Effect of Structure of Carbon‐Supported PtRu Electrocatalysts on the Electrochemical Oxidation of Methanol

Carbon-supported binary PtRu electrocatalysts were prepared by coimpregnation using ethanolic solutions of Pt(NH 3 ) 2 (NO 2 ) 2 as the Pt source, various Ru sources [RuCl 3 , Ru 3 (CO) 12 , and RuNO(NO 3 ) x ], and carbon black by thermal decomposition under reducing conditions, and their structure, morphology, and electrocatalytic properties were investigated.

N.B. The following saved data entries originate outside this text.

Calculations on the etch step (*Si)Si(OH)3 + H2O(g) → *SiH + Si(OH)4(g) (H2O breaking the last Si-Si back bond; once the site has reacted with 2 H2O) on mono-H-terminated Si(100)-(2×1) (one H bonded to each dimer atom) (1.18 nm² cell) with transition-state theory on HSE06-D3(BJ)//r2SCAN+rVV10 (remark: r2SCAN+rVV10 missed its lab check on barriers; a higher saddle may lie on the way) yield a log10 of the rate per empty site in s⁻¹ for gas-phase reactant at 1 Torr crossing the barrier at 25 °C of -15.8, a log10 of the rate per empty site in s⁻¹ for gas-phase reactant at 1 Torr crossing the barrier at 250 °C of -8.2, a log10 of the rate per empty site in s⁻¹ for gas-phase reactant at 1 Torr crossing the barrier at 600 °C of -4.1, a log10 of the first-order rate constant in s⁻¹ for reaction of the adsorbed reactant at 25 °C of -11.6, a log10 of the first-order rate constant in s⁻¹ for reaction of the adsorbed reactant at 250 °C of -1.6 and a log10 of the first-order rate constant in s⁻¹ for reaction of the adsorbed reactant at 600 °C of 3.8.

Calculations on the reaction AlMe3 → AlMe2* + Me* (AlMe3 = trimethylaluminium) at a full inhibitor layer of aniline (bound by aniline → C6H6N* + ½ H2; 1.9 per nm²), less one molecule per cell, on bare Ru(0001) slab (1.57 nm² cell) with r2SCAN+rVV10 (remark: not checked against measurements; other bonds change too) yield a saddle-point energy relative to the isolated reactants of -2.63 eV and a reaction energy from the separated reactants to the adsorbed products of -2.90 eV.

Calculations on a substitutional Cu atom in bcc Fe (space group Im-3m, cubic) with DFT-PBEsol yield a local magnetic moment on the solute atom of 0.1 Bohr magnetons and a difference in total spin moment between the defective and perfect supercells, M(defect) − M(perfect) of -2.5 Bohr magnetons.

Calculations on an O atom (neighbours Ga at 1.88 Å (which has 4 O), Zn at 1.96 Å (4 O), In at 2.40 Å (6 O), In at 2.41 Å (6 O)) in amorphous InGaZnO4 of low density (5.53 g/cm³) (defect-free, quenched sample 3, 1 eV broadening, energy scale calibrated to ZnO's measured peak) with LAK with a full core hole on r2SCAN geometries (remark: such values missed their lab check; a learned potential made the glass) yield a X-ray absorption onset E_onset at the O K edge (0.25 Mb criterion) of 531.75 eV, a centroid energy of the O K-edge absorption spectrum between 528 and 548 eV of 538.28 eV, an O K-edge XANES peak energy (peak 1 of 2) of 533.3 eV and an energy of the 2nd of 2 maxima in the oxygen K-edge X-ray absorption spectrum of 537.0 eV.

Calculations on C on Si's site next to a vacancy of O in α-quartz SiO2 (space group P3221) (charge +2) with DFT-r2SCAN (remark: such values missed their lab check; an unsure alignment) yield a ΔEB(O 1s) w.r.t. perfect bulk (initial-state approx., 1 atom, 5.2 Å from defect center) of 1.47 eV, a ΔEB(Si 2p) w.r.t. perfect bulk (initial-state approx., 1 atom, 5.2 Å from defect center) of 2.16 eV and a ΔEB(Si 2p) w.r.t. perfect bulk (initial-state approx., 1 atom, 5.3 Å from defect center) of 2.15 eV.

Calculations on Si on Al's site next to Si on Al's site in wurtzite AlN (space group P63mc) (in its lowest form at each charge) with DFT-HSE06 (remark: the pair may not be bound; not checked against measurements) yield a trap level Et − Ev (+2/0) of 4.83 eV, a pressure dependence of the (+2/0) level above EV, d(ET − EV)/dP of 21 meV/GPa and a d(EC − ET)/dp, +2/0 level of 22 meV/GPa.

With a mean-field microkinetic model on rev-vdW-DF2 (worse than guessing on published processes), we obtain for thermal-mode ALD Mo on Mo(110) (precursor: MoOF4, co-reactant: H2) (doses: 10 Pa for 2 s then 100 Pa for 10 s, with 5 s purges) (remark: this model missed its lab check; saturation is unsure, as dense layers rebuild the surface; no growth of Mo; that may be false, as this functional puts deposition too far uphill) a net number of Mo atoms deposited per unit area per cycle at 100 °C of 0.00 atoms/nm² and a net number of Mo atoms deposited per unit area per cycle at 200 °C of 0.00 atoms/nm².

Calculations on the reaction Hf* + 4 F* + SiBr4(g) → Hf vacancy + HfF3Br(g) + SiFBr3(g) at a top Hf atom (originally bonded to 5 F and 1 O) on amorphous HfO2 with 6.7 F per nm² (1.19 nm² cell) with rev-vdW-DF2//r2SCAN+rVV10 (remark: r2SCAN+rVV10 missed its lab check on which materials etch; one patch of a glass that a learned potential made; the surface is metastable, as it has a lower form) yield a net reaction energy per atom removed of 3.14 eV.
Simulation summary

[r²SCAN] Sc4SbS2 (Cmcm), ε_biax = -1.5% in the (001) plane: cell length a = 3.754 Å, unit-cell edge length b = 11.95 Å, cell parameter along the c axis = 12.53 Å, crystallographic density D_x = 4.320 g/cc, avg. NN distance r_NN = 2.560 Å, minimum distance from Sb to its nearest neighbors = 2.868 Å
[LDA+SOC] PdZnIn4 (P4/mmm): D(E) averaged from about 0.2 eV below to about 0.2 eV above E_F = 0.357 states/eV per atom
[optPBE-vdW] Hf4MnFe3 (P4/mmm), at 2 GPa: D(E) averaged from about 0.2 eV below to about 0.2 eV above E_F = 0.592 states/eV per atom, largest local spin magnetic moment μ_spin = 0.001 μB
[MACE-MPA-0 (machine-learned potential)] In3Sc2P5 (R-3m) (remark: without LO-TO splitting): ω_max(Γ) = 272 cm⁻¹
[r²SCAN] Mg3MoN3 (Cmcm), ε_biax = +0.8% in the (001) plane: longest Mg–neighbour distance in the first coordination sphere = 2.293 Å, strain perpendicular to the (001) plane = -0.629 %
[r²SCAN] MnFe8Ni3 (Pmmm), at 2.5 GPa: longest Ni–neighbour distance in the first coordination sphere = 2.482 Å, relative change in volume ΔV/V_0 = -1.388 %
[rMS-RPBEl] Y2Pt3Pd3 (Pmmm): D(E) averaged from about 0.2 eV below to about 0.2 eV above E_F = 0.735 states/eV per atom
[PBEsol] YAuO2 (P63/mmc), ε_biax = +0.5% in the (0001) plane: cell length a = 3.551 Å, cell parameter along the c axis = 11.92 Å, crystallographic density D_x = 8.110 g/cc, avg. NN distance r_NN = 2.071 Å, minimum distance from Au to its nearest neighbors = 2.005 Å, longest Au–neighbour distance in the first coordination sphere = 2.005 Å
[rev-vdW-DF2] SnZr3S4Se4 (P3m1): calculated energy gap = 0.00 eV
[TM] In2GaSbAs4 (I-42m): D(E) averaged from about 0.2 eV below to about 0.2 eV above E_F = 0.257 states/eV per atom
[r²SCAN] tantalum monosulfide (TaS) (P63/mmc): elastic-constant Debye temperature T_D = 400.7 K
[evGW0@r2SCAN] Ca5Bi2O2 (P4/mmm), (001)-plane biaxial strain: +3.6%, cell clamped out of plane: calculated E_g (direct) = 2.393 eV, median optical transition energy = 5.204 eV
[PBEsol] Mg6SeS2Te3 (P31m), ε_biax = +0.5% in the (0001) plane: cell volume per atom = 28.3 Å³ per atom
[revPBE0] Cs4Ag2PAs (Amm2), ε_biax = -1.6% in the (100) plane: calculated energy gap = 2.38 eV
[HSE12] Fe3Cu4 (R3), ε_biax = +3% in the (10-10) plane: calculated energy gap = 0.00 eV
[PET-MAD-S 1.6 (machine-learned potential)] Cd6S2Se3Te (Pm), uniaxially strained by -0.8% along [001]: cell volume per atom = 28.5 Å³ per atom
[PBEsol] famatinite Cu3SbS4 (I-42m), +1.6% uniaxial strain along [110], other dimensions held: calculated energy gap = 0.00 eV [measured: unstrained Cu3SbS4 (famatinite, I-42m): band gap = 0.74 eV (298 K)]
[HSE06] Cs2CaZn2S4 (C2/m), uniaxially strained by -1% along [010]: average electron effective mass = 0.29 m_e
[r2SCAN+D3(BJ)] TaWS2Se2 (P-3m1): cell volume per atom = 19.9 Å³ per atom
[HSE06] ordered Ga0.5Al0.5As (P3m1), lattice fixed to that of GaAlP2: calculated energy gap = 1.90 eV
[r2SCAN+rVV10] Nb2CoAl4 (Cm), (010)-layered antiferromagnetic order: total magnetic moment per atom = 0.00 μB/atom
[r²SCAN] Sn3Si3C8 (R3m), at 1.5 GPa: relative change in volume ΔV/V_0 = -0.840 %
[r2SCAN+SOC] Ta2TiMo9 (Immm): D(E) averaged from about 0.4 eV below to about 0.4 eV above E_F = 0.525 states/eV per atom
[PBEsol] RuNiCu5Al (Pmm2): formation energy from the elements = -0.01 eV per atom
[PET-MAD-S 1.6 (machine-learned potential)] PdAuAl2 (Fm-3m): formation energy from the elements = -0.56 eV per atom
[HISS] Sr2UCu2S5 (C2/m), uniaxially strained by +2% along [001]: total magnetic moment per atom = 0.20 μB/atom
[MEAM (force field)] Cr8Co (I4/mmm): compression modulus = 188 GPa
[PBEsol+D3(BJ)] Rb3NaAu2Bi2 (Pm): average electron effective mass = 0.22 m_e
[LDA] PtP (R-3m), ε_biax = -1.5% in the (0001) plane: D(E) averaged from about 0.2 eV below to about 0.2 eV above E_F = 0.549 states/eV per atom, mean carrier speed at the Fermi energy = 5.976 10⁵ m/s
[DSH] C3H6N8 (P-1), P = 3 GPa: calculated energy gap = 6.65 eV
[SevenNet-l3i5 (machine-learned potential)] Ti2Co3Al2 (R3m): lowest zone-center optical phonon frequency (negative if imaginary) = 55.23 cm⁻¹
[LDA] Zr2Ti2CrN5 (Cm), ↑↑↓: calculated energy gap = 0.00 eV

X-ray diffraction analysis and high resolution scanning electron microscopy indicated that the use of Cl-free Ru sources, i.e., Ru 3 (CO) 12 or RuNO(NO 3 ) x , afforded highly dispersed and uniform PtRu nanoparticles. Surface area measurements conducted by electro-oxidation of preadsorbed carbon monoxide indicated that the use of Ru 3 (CO) 12 as the Ru source yielded high surface area catalysts. In terms of the surface-area specific current density (current density normalized by the specific surface area of PtRu metal obtained from preadsorbed CO electro-oxidation measurements), the electrocatalytic activity of Pt(NH 3 ) 2 (NO 2 ) 2 -Ru 3 (CO) 12 and Pt(NH 3 ) 2 (NO 2 ) 2 -RuNO(NO 3 ) x were equal. PtRu/C electrocatalysts prepared from ethanolic solutions of Pt(NH 3 ) 2 (NO 2 ) 2 -Ru 3 (CO) 12 resulted in high mass-specific activity toward methanol oxidation, with mass-specific current density as high as 159 mA mg -1 Pt at 500 mV. The efficiency of PtRu/C electrodes is discussed based on the significance of the use of Cl-free Ru sources.